But beyond that, there’s the bigger problem of those genre tropes I was talking about. Because games have this thing called gameplay. If characterisation in an action or horror movie is only there to service the exploding and killing, then in games it exists only to support the shooting and the driving and the punching. As important as story is becoming, games are still ultimately concerned--by their very nature--with something else. And a large proportion of them always will be. While some games and genres are evolving into true interactive character drama, a great deal of them will always be Predator. Metaphorically. Though seriously, why haven’t we got any decent Predator games coming up? It’s been ages. But I digress.

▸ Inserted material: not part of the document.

Crystal & Symmetry & Functional & Predicted electronic band gap [eV] \\
\hline
monoclinic Sr$_{3}$B$_{2}$TeSO$_{12}$ & No. 11 & ML-HSE06 & 4.77 \\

The point is that a large part of the reason that game-sex hasn’t become any better than action-movie sex is because it doesn’t need to. So couldn’t we avoid this whole problem by just skipping it entirely? Well no, not really. Because at the same time, as games increasingly sell themselves as adult stories alongside their value as playthings, rightly or wrongly, there’s an implicit, subconscious sense that without adult relationship content, game stories are missing something vital. An inherent part of human nature is just missing from their characters.
But when it does appear, it’s either just ‘there’, devoid of function, or is absolutely bloody horrific in its depiction. The former instance is particularly problematic in a medium increasingly touting itself as having the smartest storytelling toolbox of all. The latter instances are a firestorm of dodgy, corpselike ‘romance’ and nightmarishly caricatured anatomical sexism.
The bottom line though, is that this stuff does need to improve. Because when even a film as crap as 1994 Stallone action-thriller The Specialist can use its one, awkward, bathroom-floor humping scene to convey an important change in a relationship better and more convincingly than a supposed bastion of gaming maturity like Heavy Rain, then we’ve got a big problem. I’m not pushing for games to become a great big polygonal orgy. Far from it. But if we’re going to keep turning up at E3 and proclaiming our works to be mature, meaningful dramas, then we can’t conveniently avoid sex forever. And when we do use it, we have to really use it, not just depict it. And if we could depict it in some way that doesn’t go all porn of the dead, then all the better.
Oh, and Ivy’s boobs. We’ve got to get that shit sorted out yesterday. Seriously.